The Army’s Achilles’ Heel in the Civil War Plains Campaigns of 1864-65

On August 18, 1864, after hastily re-mustering at Omaha from their veteran furloughs, the men of the First Nebraska Volunteer Cavalry left for Fort Kearny. Instead of returning to Arkansas where it had spent the first half of 1864, the regiment’s new mission was to help defend the Platte Valley freighting, stagecoach, and telegraph route from an onslaught of Indian raids that had recently broken out. Having been issued only sixty horses for three hundred men, the mostly dismounted cavalrymen probably appreciated the irony of being sent off on foot to chase down an elusive foe known for its horsemanship. A month later the First Nebraska’s Lt. Col. William Baumer notified District of Nebraska headquarters in Omaha that five companies of the regiment at Fort Kearny and at Plum Creek Station, thirty-five miles to the west, were still without horses.

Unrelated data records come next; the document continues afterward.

DFT results

harmonic transition-state theory on optB88-vdW//rev-vdW-DF2 run on reaction MoF* + H* → Mo* + HF* on Si-terminated Mo3Si(110) (remark: the same calculation in rev-vdW-DF2 missed its lab check on barriers; the saddle is only one stage's, and another may be higher; DFT didn't follow the whole path) finished: log10(kf/s⁻¹) at 200 °C, per site at unit coverages = -2.5, log10(kf/s⁻¹) at 300 °C, per site at unit coverages = 0.2, log10(kf/s⁻¹) at 400 °C, per site at unit coverages = 2.2, common logarithm of the rate constant of the back reaction in s⁻¹ per site, at 300 °C and unit coverages = 12.7
harmonic transition-state theory on rev-vdW-DF2 run on reaction RhO(EtCp)* → RhO* + (EtCp)* on Rh(211) (remark: this method missed its lab check on barriers; a bond is so stretched that an adsorbate may be little more than its pieces; the saddle has no imaginary mode on a rigid slab; the barrier may be far too high, as the path may not begin at the reactant's lowest pose) finished: log10(kf/s⁻¹) at 200 °C = 9.7, log10(kf/s⁻¹) at 300 °C = 10.2, log10(kf/s⁻¹) at 400 °C = 10.6
harmonic transition-state theory on r2SCAN+rVV10//rev-vdW-DF2 run on elementary step TiF3* → TiF2* + F* over the silicon-terminated (021) facet of C49-phase TiSi2 (axis convention a < c < b) (remark: the same calculation in rev-vdW-DF2 missed its lab check on barriers; the surface itself rearranges) finished: log10(kf/s⁻¹) at 200 °C = 4.7, log10(kf/s⁻¹) at 300 °C = 6.2, log10(kf/s⁻¹) at 400 °C = 7.2, common logarithm of the rate constant of the back reaction in s⁻¹ per site, at 300 °C and unit coverages = 8.1
harmonic transition-state theory on RPBE//rev-vdW-DF2 run on CH3CN(ads) → CH2CN(ads) + H(ads) on Si-terminated CoSi2(111) finished: log10(kf/s⁻¹) at 200 °C = -2.5, log10(kf/s⁻¹) at 300 °C = 0.2, log10(kf/s⁻¹) at 400 °C = 2.1, common logarithm of the rate constant of the back reaction in s⁻¹ per site, at 300 °C and unit coverages = 4.4, log10 of the reactive sticking coefficient at 300 °C = -14.0
harmonic transition-state theory on RPBE//rev-vdW-DF2 run on reaction Ni(tmeda)(C2H5)Cl* → Ni(tmeda)Cl* + C2H5* on Al/Ni-terminated NiAl(110), tmeda: tetramethylethylenediamine finished: log10(kf/s⁻¹) at 200 °C = 0.9, log10(kf/s⁻¹) at 300 °C = 3.0, log10(kf/s⁻¹) at 400 °C = 4.5, common logarithm of the rate constant of the back reaction in s⁻¹ per site, at 300 °C and unit coverages = -1.8
harmonic transition-state theory on r2SCAN+rVV10//rev-vdW-DF2 run on reaction Ru(CH3C(O)CHC(CH2)O)(acac)(CO)2* → Ru(acac)(CO)2* + CH3C(O)CHC(CH2)O* on Ru(10-15), acac: acetylacetonate (remark: the same calculation in rev-vdW-DF2 missed its lab check on barriers; the barrier may be far too high, as the path may not begin at the reactant's lowest pose) finished: log10(kf/s⁻¹) at 200 °C = 7.0, log10(kf/s⁻¹) at 300 °C = 8.1, log10(kf/s⁻¹) at 400 °C = 8.8, common logarithm of the rate constant of the back reaction in s⁻¹ per site, at 300 °C and unit coverages = -1.3
harmonic transition-state theory on optB88-vdW//rev-vdW-DF2 run on CH2CCH(ads) → CH2C(ads) + CH(ads) on NiSi(010) (Ni–Si termination, axis order b < a < c) (remark: the same calculation in rev-vdW-DF2 missed its lab check on barriers) finished: log10(kf/s⁻¹) at 200 °C = -4.5, log10(kf/s⁻¹) at 300 °C = -1.3, log10(kf/s⁻¹) at 400 °C = 0.9, common logarithm of the rate constant of the back reaction in s⁻¹ per site, at 300 °C and unit coverages = -1.9
harmonic transition-state theory on rev-vdW-DF2 run on surface reaction BH3(ads) + F(ads) → BH2(ads) + HF(ads) on Mo(111) (remark: this method missed its lab check on barriers) finished: log10(kf/s⁻¹) at 200 °C, per site at unit coverages = -0.6, log10(kf/s⁻¹) at 300 °C, per site at unit coverages = 1.8, log10(kf/s⁻¹) at 400 °C, per site at unit coverages = 3.5, common logarithm of the rate constant of the back reaction in s⁻¹ per site, at 300 °C and unit coverages = 12.2
harmonic transition-state theory on rev-vdW-DF2 run on reaction Mo((CH3)3CN)(N(CH3)2)2* → Mo(N(CH3)2)2* + (CH3)3CN* on Si-terminated hexagonal MoSi2(10-11) (remark: this method missed its lab check on barriers; the saddle has no imaginary mode on a rigid slab) finished: log10(kf/s⁻¹) at 200 °C = 8.6, log10(kf/s⁻¹) at 300 °C = 9.4, log10(kf/s⁻¹) at 400 °C = 9.9, common logarithm of the rate constant of the back reaction in s⁻¹ per site, at 300 °C and unit coverages = 0.9
harmonic transition-state theory on rev-vdW-DF2 run on SiCl2I(ads) → SiCl2(ads) + I(ads) on Si-terminated NiSi2(111) (remark: this method missed its lab check on barriers) finished: log10(kf/s⁻¹) at 200 °C = 5.1, log10(kf/s⁻¹) at 300 °C = 6.4, log10(kf/s⁻¹) at 400 °C = 7.3, common logarithm of the rate constant of the back reaction in s⁻¹ per site, at 300 °C and unit coverages = 5.8
harmonic transition-state theory on rev-vdW-DF2 run on the reaction Al(CH3)2BrCl* → Al(CH3)BrCl* + CH3* on Al-terminated Al3Ta(110) (remark: this method missed its lab check on barriers; only an estimate, as no saddle converged) finished: log10(kf/s⁻¹) at 200 °C = 2.1, log10(kf/s⁻¹) at 300 °C = 3.8, log10(kf/s⁻¹) at 400 °C = 4.9, common logarithm of the rate constant of the back reaction in s⁻¹ per site, at 300 °C and unit coverages = -0.5
harmonic transition-state theory on RPBE//rev-vdW-DF2 run on the reaction CH2CHC* → CHCHC* + H* on Ru/Si-terminated CsCl-type RuSi(110) finished: log10(kf/s⁻¹) at 200 °C = -0.9, log10(kf/s⁻¹) at 300 °C = 1.6, log10(kf/s⁻¹) at 400 °C = 3.3, common logarithm of the rate constant of the back reaction in s⁻¹ per site, at 300 °C and unit coverages = 3.9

Over the next several months, horses were gradually issued, but never enough to mount all the men. What’s more, many of the horses the regiment did receive were mediocre at best, poorly fed, and could not perform the duty expected of them, a problem that persisted. On May 19, 1865, First Nebraska Col. Robert R. Livingston told District of the Plains commander Patrick Connor what Connor already knew: “Our horses cannot run an Indian down, too poor.”

The First Nebraska’s plight was a common experience for the volunteer cavalry on the Plains during the Civil War. The rebellion placed enormous demands on the country’s equine resources at a time when animals also furnished the principal motive power in the civilian world. Armies in the field equipped with artillery, cavalry, and supply trains required one horse or mule, on average, for every two men. Some 284,000 horses were consumed by the Union cavalry alone during the first two years of the war and Army Chief of Staff Henry Halleck rated the Union’s 1864 expenditure of cavalry horses at slightly fewer than 180,000 animals, an average of about five hundred per day. Between January 1864 and February 1865 the Army of the Potomac’s cavalry arm had twice been remounted.

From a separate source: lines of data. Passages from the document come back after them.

DFT-LDA gives AlCFeSc₂ in P4/mmm, tetragonal (pressure: 6 GPa) a volume of 13.7 Å³ per atom.

PET-MAD-S 1.6 (machine-learned potential) predicts that Al₄Co₃Pt in P4/mmm, tetragonal has a volume of 12.1 Å³ per atom.

r2SCAN+D3(BJ) predicts that C₆H₇FO₃ in P1, triclinic (pressure: 4 GPa) has a volume of 7.0 Å³ per atom. When C6H7FO3 (P1) at ambient pressure is measured, the volume is 8.39 Å³/atom (150 K, diffraction).

WC gives O₆SnSr₂Zr in P4/mmm, tetragonal a volume of 13.9 Å³ per atom.

SevenNet-0 (machine-learned potential) gives ordered Cd₀.₅Zn₀.₅Te in Amm2, orthorhombic a volume of 28.4 Å³ per atom.

r2SCAN+D3(BJ) gives C₁₈H₁₀Cl₂O₂S₂ in P1̄, triclinic (pressure: 1.5 GPa) a volume of 10.1 Å³ per atom. Experimentally, C18H10Cl2O2S2 (P-1) at ambient pressure has a volume of 11.20 Å³/atom (130 K, diffraction).

GGA-PBEsol gives AsCsCu in C2/m, monoclinic ((100) in-plane biaxial strain of -1%) a volume of 29.6 Å³ per atom.

SevenNet-l3i5 (machine-learned potential) predicts that LuV₂ in P6/mmm, hexagonal has a volume of 18.4 Å³ per atom.

PET-MAD-S 1.6 (machine-learned potential) predicts that F₆Li₂Sn in P321, trigonal has a volume of 11.2 Å³ per atom.

r2SCAN meta-GGA gives CTa in P6₃/mmc, hexagonal a volume of 13.1 Å³ per atom. When CTa (Fm-3m) is measured, the volume is 11.04 Å³/atom (diffraction).

r2SCAN meta-GGA predicts that BLiSe₂ in I4̄2d, tetragonal (under uniaxial strain of -1.5% in the [001] direction) has a volume of 17.7 Å³ per atom.

BEEF-vdW gives VSn2 in P6222 a volume of 20.2 Å³ per atom. As measured, VSn2 (Fddd) has a volume of 20.24 Å³/atom (diffraction).

MACE-MPA-0 (machine-learned potential) gives BaSr2CaSn2Ti2O12 in R3m a volume of 13.2 Å³ per atom.

r2SCAN meta-GGA predicts that antiperovskite Sc3InN in Pm-3m has a volume of 17.8 Å³ per atom. As measured, it has a volume of 17.60 Å³/atom (diffraction).

EAM (force field) gives Co₂FeTi₂ in Immm, orthorhombic (under uniaxial strain of +2% in the [001] direction) a volume of 14.3 Å³ per atom.

r2SCAN meta-GGA gives OsRh₈Ru in P2/m, monoclinic a volume of 13.7 Å³ per atom.

r2SCAN+rVV10 predicts that IrCo2NiGe4 in Pm has a volume of 13.7 Å³ per atom.

SevenNet-l3i5 (machine-learned potential) predicts that Ag₅Na₇O₁₆Sb₄ in P2, monoclinic has a volume of 13.8 Å³ per atom.

r2SCAN meta-GGA predicts that Mg2SnHg2S5 in R3m has a volume of 20.4 Å³ per atom.

CHGNet 0.3.0 (machine-learned potential) gives ordered Cu₂Zn₀.₅Cd₀.₅GeSSe₃ in Cm, monoclinic (pressure: 1.5 GPa) a volume of 21.7 Å³ per atom.

SevenNet-l3i5 (machine-learned potential) gives C₅MoSi₃Ta in R3m, rhombohedral a volume of 11.7 Å³ per atom.

PET-OMAD-S (machine-learned potential) predicts that ZrRhAl in P-62m has a volume of 16.8 Å³ per atom.

r2SCAN meta-GGA predicts that AgAsCa in I4₁md, tetragonal has a volume of 23.4 Å³ per atom. Experiment gives AgAsCa (P-62m) a volume of 21.32 Å³/atom (diffraction).

PET-OMAD-S (machine-learned potential) gives CW in P4/nmm, tetragonal ((100) in-plane biaxial strain of +1.5%) a volume of 10.4 Å³ per atom. In the lab, unstrained CW (P-6m2) shows a volume of 10.38 Å³/atom (300 K, diffraction).

GGA-PBEsol predicts that BrF₂Na in R3̄m, rhombohedral has a volume of 18.2 Å³ per atom.

r2SCAN+rVV10 predicts that V2Cr4C3N3 in P3m1 has a volume of 8.2 Å³ per atom.

SCAN predicts that O₄SnTi in Cc, monoclinic has a volume of 23.7 Å³ per atom.

GGA-PBEsol predicts that Ag₇Pd₂ in I4/mmm, tetragonal has a volume of 16.1 Å³ per atom.

PET-OMat-S (machine-learned potential) predicts that Co₇Fe₂Pt₃ in Cm, monoclinic ((001) in-plane biaxial strain of -1%) has a volume of 12.2 Å³ per atom.

SevenNet-0 (machine-learned potential) gives Ag₄AuNiSn₂ in Amm2, orthorhombic a volume of 18.4 Å³ per atom.

r2SCAN meta-GGA gives ordered PbS₀.₂₅Te₀.₇₅ in R3̄m, rhombohedral ((0001) in-plane biaxial strain of -3%) a volume of 31.7 Å³ per atom.

PET-MAD-S 1.6+D3(BJ) (machine-learned potential) gives S in P1̄, triclinic (pressure: 1 GPa) a volume of 24.2 Å³ per atom. As measured, S (Fddd) at ambient pressure has a volume of 25.78 Å³/atom (diffraction).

From January 1, 1864, until purchases ceased on May 9, 1865, the quartermaster general’s department bought approximately 193,000 cavalry horses. Only a relative handful of these made their way to the Plains. Although Secretary of War Edwin M. Stanton claimed in his postwar report, “The supply of horses and mules for the army has been regular and sufficient,” apparently the secretary had not paid attention to letters coming from commanders in the West. In late February 1864 Department of Kansas commander Samuel R. Curtis wrote Stanton from Fort Leavenworth recommending the purchase of Indian ponies for government use because “better horses are now becoming very scarce.”

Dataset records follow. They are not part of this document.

Computed values

1. CaTa2C3 (space group P-3m1): DFT (r2SCAN) volume 12.5 Å³/atom
2. CaAu2Al (space group P63/mmc): DFT (r2SCAN) volume 21.2 Å³/atom
3. KNbS2 (space group P63/mmc): r2SCAN+rVV10 volume 19.8 Å³/atom; vs measured: volume = 19.65 Å³/atom (diffraction)
4. Heusler Co2TaAl: DFT-PBE volume 13.2 Å³/atom
5. Tl2FeAlO4 (space group I-4): r2SCAN+rVV10 volume 15.6 Å³/atom
6. Nb2NiC2 (space group I4/mmm): DFT (r2SCAN) volume 11.5 Å³/atom
7. Cs2NaCrBr6 (space group P-3m1): r2SCAN+rVV10 volume 32.4 Å³/atom
8. SbOF (space group P213): DFT-PBE volume 18.0 Å³/atom; vs measured: SbOF (Pnma): volume = 16.62 Å³/atom (diffraction)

PBE predicts that ordered Hf₀.₄Zr₀.₆S₁.₄Se₀.₆ (P3m1) (-1.5% biaxial strain parallel to (0001)) has a calculated smallest direct gap of 0.938 eV.
TPSS gives Sr₂TiMnO₆ (Fm-3m) (remark: not the ground state) a largest spin moment on one atom of 2.563 μB.
HSE06@PBE predicts that GeSi₅ (P3m1) (+2% biaxial strain parallel to (0001)) has a calculated band gap of 0.90 eV.
r2SCAN predicts that PtAgNiAl (Pmmm) has a density of states within about 0.2 eV of the Fermi level of 0.280 states/eV per atom and a mean Fermi velocity of 4.250 10⁵ m/s.
PBE+D4 gives CaCuOSe (Pmmm) (remark: doubtful) a density of states within about 0.2 eV of the Fermi level of 0.275 states/eV per atom.
HSE06 predicts that a two-dimensional structure of La₂OSe₂ has an electron affinity of 4.23 eV.
rev-vdW-DF2 gives ScBN₂ (P3m1) (lattice fixed to that of AlBN₂) (remark: doubtful) a calculated band gap of 1.99 eV.
PBEsol gives HfTi₂Ni₂Si₃ (Pm) a volume of 14.1 Å³/atom.
r2SCAN gives ordered Hf₀.₂₅Zr₀.₇₅O₂ (Amm2) (remark: doubtful) a hole mass (harmonic mean over directions) of 1.592 m_e.
PBE+D3(BJ) gives Hf₃S₄Se₂ (P-3m1) a volume of 22.4 Å³/atom.
PBEsol predicts that CuPt-ordered GaP₀.₅As₀.₅ (R3m) has a lowest optical phonon at the zone centre (negative if imaginary) of 68.48 cm⁻¹.
vdW-DF gives Cd2SSe (R3m) (+0.5% biaxial strain in the (0001) plane) a mean electron effective mass of 0.08 m_e.
vdW-DF2 predicts that Sr2HfRuO6 (C2/m) has a calculated band gap of 0.00 eV.
PBEsol gives CsLuCl₄ (R-3m) an elastic constant C33 of 39.36 GPa and an elastic constant C44 of 17.47 GPa.
Experiment gives Au (Fm-3m) a volume of 16.96 Å³/atom (diffraction). revTPSS gives Au (Fm-3m) a volume of 17.0 Å³/atom.
TPSS gives ordered Hf₀.₂₅Zr₀.₂₅Ti₀.₅Si (Pmmm) (remark: doubtful: it includes the strain energy of another functional's geometry) a formation energy of -0.55 eV/atom.
PBE predicts that Zr₉W₃MoCo (P6₃/mmc) has a formation energy of -0.11 eV/atom.
HSEsol gives VSbO₅ (Amm2) (under +6.75% shear between [001] and [010]) a calculated band gap of 1.86 eV.
PBE gives ordered HfTa₀.₅Nb₀.₅C₂ (C2/m) (-0.5% biaxial strain parallel to (001)) a longest distance from Ta to its first shell of neighbours of 2.251 Å and a strain normal to the (001) plane of 0.244 %.
PBEsol gives ordered CuIn₀.₇₅Al₀.₂₅O₂ (C2/m) (+1.5% biaxial strain parallel to (001)) a mean electron effective mass of 0.49 m_e.
r2SCAN gives ordered In₀.₇₅Ga₀.₂₅N (Pm-3m) a volume of 12.0 Å³/atom.
revPBE predicts that LiMgPdSn-type RuFeCoSi has a density of states within about 0.2 eV of the Fermi level of 0.470 states/eV per atom, a mean Fermi velocity of 3.296 10⁵ m/s, a spin polarisation near the Fermi level of -33.13 % and a largest spin moment on one atom of 2.880 μB.
LDA predicts that ordered Sn₀.₂₅Si₀.₂₅Ge₀.₅ (Cm) (-1% [100] uniaxial strain) has an energy relative to the unstrained cell of 0.974 meV/atom and a uniaxial stress, positive in tension of -1.246 GPa.
r2SCAN gives BaAlPb (P-6m2) a density of states within about 0.2 eV of the Fermi level of 0.495 states/eV per atom, a mean Fermi velocity of 5.770 10⁵ m/s, a shear modulus (Hill average) of 24.50 GPa, a Young's modulus (Hill average) of 59.52 GPa, an elastic constant C11 of 74.23 GPa and an elastic constant C12 of 25.58 GPa.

Regulations provided that the ideal cavalry horse was from 15 to 16 hands high at the withers (5 feet to 5 feet, 4 inches), five to nine years old, weighing from 750 to 1100 pounds, and “sound in all particulars . . . in full flesh and good condition.” As the war with its tremendous consumption of horseflesh dragged on, the “ideal” cavalry horse became little more than an abstraction. Union cavalryman Charles Francis Adams, Jr. described how the service ruined horses. Even a walking pace of four miles an hour was “killing to horses” carrying the average load of 225 pounds comprising the soldier and his equipment. During active campaigns, said Adams, the horse remained saddled an average of fifteen hours per day. “His feed is nominally ten pounds of grain a day and, in reality, he averages about eight pounds. He has no hay and only such other feed as he can pick up during halts. The usual water he drinks is brook water, so muddy by the passage of the column as to be of the color of chocolate. Of course sore backs are our greatest trouble.” Nonetheless, the horse “still has to be ridden until he lays down in sheer suffering under the saddle.” Adams was describing conditions in northern Virginia in 1863, not those facing the cavalry on the distant Plains, with even fewer resources to call upon.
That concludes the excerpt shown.